An abstraction like Expr forms the basis for autograd frameworks. Since we’re tracing the inference path, we’re not interested in backward and grad.

Consider the expression as an LHS which is obtained by some operation on the rhs operands.

Expr x = ones(2, 2);
Expr y = zero(2, 2);
Expr z = x + y;

Consider z, which is a result of + on [x, y], Expr would be as follows:

struct Add: public Expr {
public:
  // ...
  Ops forward() {
    // Open up rhs, apply intended function.
    // write to value.
    // x, y are available in rhs.
    Op add = [=](){
      for(size_t i = 0; i < size; i++){
          value[i] = rhs[0].value[i] + rhs[1].value[i];
      }
    };
    return { add };
  }
};

Note that we’re only recording that so and so operations must be done using so and so storage locations - thunks. We’ve not actually executed them yet. Execution would look as follows:

// Compute loss
loss = f(rhs1, rhs2, ...);

// Note: Topological order begins from first expr, it is the
// reverse-topological-order that starts with loss. 
std::vector<Expr> order = topological_order(loss); 

// Run forward ops
for(auto expr: order){
  forward_ops = expr->forward();
  // Execute functions, ends up in order of construction.
  for(auto &op: forward_ops){
    op();
  }
}

Okay.. what’s the point of all this? Turns out NodeOp being used to package the thunk means I can use NodeOp macro to add a pre and post hook to the statements. This means by the following modification, I can inspect the values of lhs (value) before and after, and also inspect the state of rhs (operands) during the op.

The modification I’m looking for looks like:

#define WrapStatementInLambda(statement)                            \
  [=]() {                                                           \
    // Open up and inspect value (Before op)                        \
    // (Not usually required.)                                      \
                                                                    \
    // Extra local information                                      \
    std::cerr << __PRETTY_FUNCTION__ ;                              \
    std::cerr << " " << __FILE__ << ":";                            \
    std::cerr << __LINE__ << "\n";                                  \
                                                                    \
    // Execute the operation                                        \
    // Just leave the arg to unroll statements wrapped by macro.    \
                                                                    \
    statement;                                                      \
                                                                    \
    // save value (lhs), rhs[0], rhs[1] ... to disk(?)              \
  }


#define NodeOp(op)  WrapStatementInLambda(op)

The rich-version I eventually ended up using is available in slimt/marian-trace-gen.h. I was also able to extract shape metadata at runtime, some name and unique-identifier information that was stored in the values. The unique-id meant I could conditionally stop during execution based on the identifier value. The macro-modification is a one-off throwaway creation, but can be refined to trace the exact final operations executed by a marian forward pass and backward-pass if need be. If I want to take advantage of MLIR provisions to optimize these Op primitives to any (supported) target hardware, this could be a viable route - but I digress. There were a few Exprs not using NodeOp, but were easy to tame.

WHAT YOU NEED TO DO: According to the selected excerpt on Expr and tracing, in which file is the rich version of the macro modification available?

RECORD SET:

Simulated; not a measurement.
{"formula": "Ba8NiAgAu2", "space_group": "P2/m", "property": "plasma frequency and Fermi velocity", "method": {"name": "r²SCAN", "program": "The DFT code and BoltzTraP2 26.3.1", "known_error": "In our tests on 28 metals, its plasma frequencies missed the measured ones by 13% in the median and were mostly too high, most of all in the magnets Fe and FeSn, at 1.7 and 2.6 times the measured."}, "notes": ["BoltzTraP2 interpolated the bands from 792 irreducible k-points. The sums over the Fermi surface are at 300 K, without spin–orbit coupling. The plasma frequency is Drude's, unscreened. All electrons are taken to have one mean free path λ, which isn't calculated. Correlations that make electrons heavier are left out."], "values": {"plasma_frequency_eV": 2.04, "rms_fermi_velocity_1e5_m_per_s": 3.07, "resistivity_times_mean_free_path_1e-16_ohm_m2": 39.9, "lowest_plasma_frequency_eV": 1.8, "highest_plasma_frequency_eV": 2.2, "resistivity_times_mean_free_path_along_best_axis_1e-16_ohm_m2": 33.6, "resistivity_times_mean_free_path_along_worst_axis_1e-16_ohm_m2": 52.8}, "structure": {"cell": {"a": 7.653, "b": 9.635, "c": 7.809, "beta": 90.44}, "sites": [["Ba", "2m", 0.2717, 0, 0.6936], ["Ba", "2n", 0.2861, 0.5, 0.6771], ["Ba", "4o", 0.2142, 0.2335, 0.1802], ["Ni", "1a", 0, 0, 0], ["Ag", "1b", 0, 0.5, 0], ["Au", "2l", 0.5, 0.245, 0.5]], "relaxed_in": "r²SCAN", "starting_structure": "a calculated one from the Alexandria database"}, "ground_state": {"method": "r²SCAN", "program": "dft", "energy_above_hull_meV_per_atom": 42, "magnetic_order": "none"}, "notes_on_the_results": {"notes": ["The plasma frequency is 2.20 eV at 19° from a, 2.09 at 19° from the normal to the ab plane and 1.80 along b, with a root mean square of 2.04. On their own k-mesh, these sums have 0.81 states per eV and atom at the Fermi level.", "The resistivity times λ is 33.6 × 10⁻¹⁶ Ω m² at 14° from a, 37.7 at 14° from the normal to the ab plane and 52.8 along b, with a harmonic mean of 39.9."]}, "run_times": {"this_property": ["r²SCAN single point with band energies, 7 runs (12 atoms, 90 k-points): from 20 s (bands at 48 k-points) to 73 s (bands at 792 k-points) on 16 vCPUs (AMD EPYC), summing to 4.8 min.", "BoltzTraP2, band interpolation and Boltzmann transport, 4 runs (12 atoms): from 2 s (7 bands, 48 irreducible k-points) to 5 s (9 bands, 792 irreducible k-points) on 4 vCPUs (AMD EPYC), summing to 12 s.", "Together these used 77 vCPU-minutes."]}}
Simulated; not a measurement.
{"material": "Pm-3m ScRh₃(111) on R-3c Al₂O₃(0001)", "family": "metals on semiconductors and insulators", "design": {"substrate": "Al2O3", "film": "ScRh3", "fit": 1}, "method": "One abrupt interface between two stoichiometric slabs in vacuum, at 0 K, with the film strained to the substrate. Indices are on the axes of each space group's standard setting. Each crystal was relaxed beforehand in r²SCAN+rVV10 in VASP. The learned potential PET-MAD ranked its faces and endings, and with D3 chose the arrangement, and but for magnetic metals and some other magnets set the film's thinning and inner displacements and each slab's far face, which DFT holds as they are. r²SCAN+rVV10 in our DFT code (PAW, 480 eV, dipole correction) relaxed up to 6 Å on each side of the interface, and the same atoms of each slab alone, for up to three pairs of endings. The values are those of the pair with the highest work of separation less the cost of its two cuts, which is the potential's less what the bare slabs gain in DFT. Band edges are those of the unstrained bulk crystals in HSE06, plus any spin–orbit shift from r²SCAN in VASP, lined up by the atoms' potentials in each slab's middle, and followed to the interface along any field there.", "check_against_measurements": {"summary": "The barriers were compared with published measurements on 249 pairs, whatever face was measured and with a pair's two barriers related by its measured gap, and were 0.45 eV off for electrons and 0.53 for holes (root mean square), with the largest misses on wide gaps. Their differences between two substrates under one metal beat predicting none, though for electrons only narrowly without the gaps of over 5 eV, but those between two metals on one substrate didn't: they were 0.44 eV off against 0.38, though 70% of those measured at 0.2 eV or more had the right sign. The works were compared with those of 62 pairs, mostly from liquid drops on ceramics or glass and then raised by 28% (the median by which the solid metals' calculated surface energies exceed their liquids' measured surface tensions), and were 0.76 J/m² too high on average, most of all on nitrides, SiC and diamond, and their differences were worse than predicting none (1.04 against 0.54 J/m²). The dipole is unchecked. Where two metals' barriers were calculated to differ by 0.65 eV or more, the measured difference was typically a third of that, so a ranking of metals is the calculation's, and may not hold in real contacts. The 25 electron barriers that were calculated at 0.6 eV or less, with 1.5 eV or more for holes, were 0.5 eV too low on average. About a fifth of the library was added after this comparison: most of its magnets, ordered alloys and semimetals, every crystal of over 24 atoms, and those with Pr, Nd or a noble gas. Eleven electron barriers with those metals, seven of them Cr's, were then 0.77 eV off, or 0.43 without Cr on BN, which was 2.2 eV too low. Three more were stopped unfinished.", "properties": {"electron barrier": {"bar": "missed, with an error in a change of substrate of 0.63 eV, against a bar of 0.40 and 1.31 for predicting no change", "least_change_taken_as_resolved": "0.65 eV"}, "hole barrier": {"bar": "missed, with an error in a change of substrate of 0.80 eV, against a bar of 0.40 and 1.71 for predicting no change", "least_change_taken_as_resolved": "0.8 eV"}}, "failed": {"a barrier's change between two metals on one substrate": "an error of 0.44 eV, against a bar of 0.40 and 0.38 for predicting no change", "work of separation": "an error in a change of 1.04 J/m², against a bar of 0.45 and 0.54 for predicting no change"}}, "known_limit": "Against measurements of liquid metals on crystals with a gap, this method's 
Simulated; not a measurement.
{"formula": "Al2O3", "space_group": "R-3c", "property": "a dopant's or impurity's charge states, levels and formation energy", "of": {"defect": "Ag on Al's site"}, "series": ["Guests on Al's site in Al2O3 (R-3c)", "Ag on Al's site in different crystals"], "results": {"r²SCAN": {"method": {"name": "r²SCAN supercell at one k-point, searched from several starting structures in PBEsol, corrected for its size, and set against HSE06's band edges, with the energies of the states that are stable or nearly so from a larger supercell of 190 atoms", "program": "VASP 6.6.1 for the supercells and the alignment of the band edges, and our DFT code for the host's permittivities, gap in HSE06 and competing phases, with our own scripts for the search, the relaxations and the size correction", "known_error": "As it's run here, against 33 measured levels of 4d and 5d metals on a site (21 in Si or Ge), this method was 0.18 eV off on average, or 14% of the gap (35% at worst), and mostly too high, where guessing mid-gap is 26% off. Any that it didn't find in the gap (5) count as at its edge. That passed our mark. The tests of the method as it's run here weren't blind: the calculation, and our rules for which values count, were refined after results on those cases had been seen, though nothing was fitted to them. Formation energies were checked only for 8 interstitial 3d metals in Si, and were 0.43 eV (16%) from measured ones on average, and mostly too low.", "formation_energies": "They are VASP's, all lowered by 0.13 eV, which is our DFT code's difference from it on single points at a charge of −2, each with its own elements. That is because VASP's PAW files here are lighter."}, "values": {"host_band_gap_in_HSE06_eV": 8.11, "stable_charges": [2, 1, 0, -1, -2], "transition_levels": [{"charges": "+2/+1", "above_valence_band_eV": 1.17, "below_conduction_band_eV": 6.94}, {"charges": "+1/0", "above_valence_band_eV": 1.78, "below_conduction_band_eV": 6.33}, {"charges": "0/-1", "above_valence_band_eV": 3.29, "below_conduction_band_eV": 4.82}, {"charges": "-1/-2", "above_valence_band_eV": 4.05, "below_conduction_band_eV": 4.06}], "formation_energy_with_fermi_level_at_valence_band_top_eV": {"+2": 0.4, "+1": 1.57, "0": 3.35, "-1": 6.64, "-2": 10.7}, "formation_energy_with_fermi_level_in_mid_gap_eV": 2.59, "growth_for_these_energies": {"favours_the_defect": "most", "chemical_potentials_from_elements_at_0_K_eV": {"Ag": 0.0, "Al": -6.62}, "in_equilibrium_with": ["elemental Ag", "O₂ gas at 1000 K and 1 bar"]}, "unpaired_electrons": {"+2": 0, "+1": 1, "0": 2, "-1": 1, "-2": 0}, "capture_of_a_carrier": {"charge_before": -1, "captures": "electron", "zero_phonon_line_eV": 4.06, "relaxation_energy_eV": 1.37, "mean_phonon_energy_meV": 76, "huang_rhys_factor": 18.0, "classical_barrier_to_nonradiative_capture_eV": 1.32, "emission_peak_if_radiative_eV": 2.69, "emission_width_at_300_K_eV": 0.8}}, "bader_charges": {"method": "Bader's partition of r²SCAN's density in our DFT code, on VASP's structures and spins, in units of e. They are usually much smaller than formal charges.", "by_the_cell's_charge": {"+2": {"guest": 1.54, "atom_that_it_replaces": 2.6, "nearest_neighbours": [{"element": "O", "count": 6, "mean_charge": -1.34, "in_the_perfect_crystal": -1.73}]}, "+1": {"guest": 1.41, "atom_that_it_replaces": 2.6, "nearest_neighbours": [{"element": "O", "count": 6, "mean_charge": -1.43, "in_the_perfect_crystal":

EXPECTED ANSWER: slimt/marian-trace-gen.h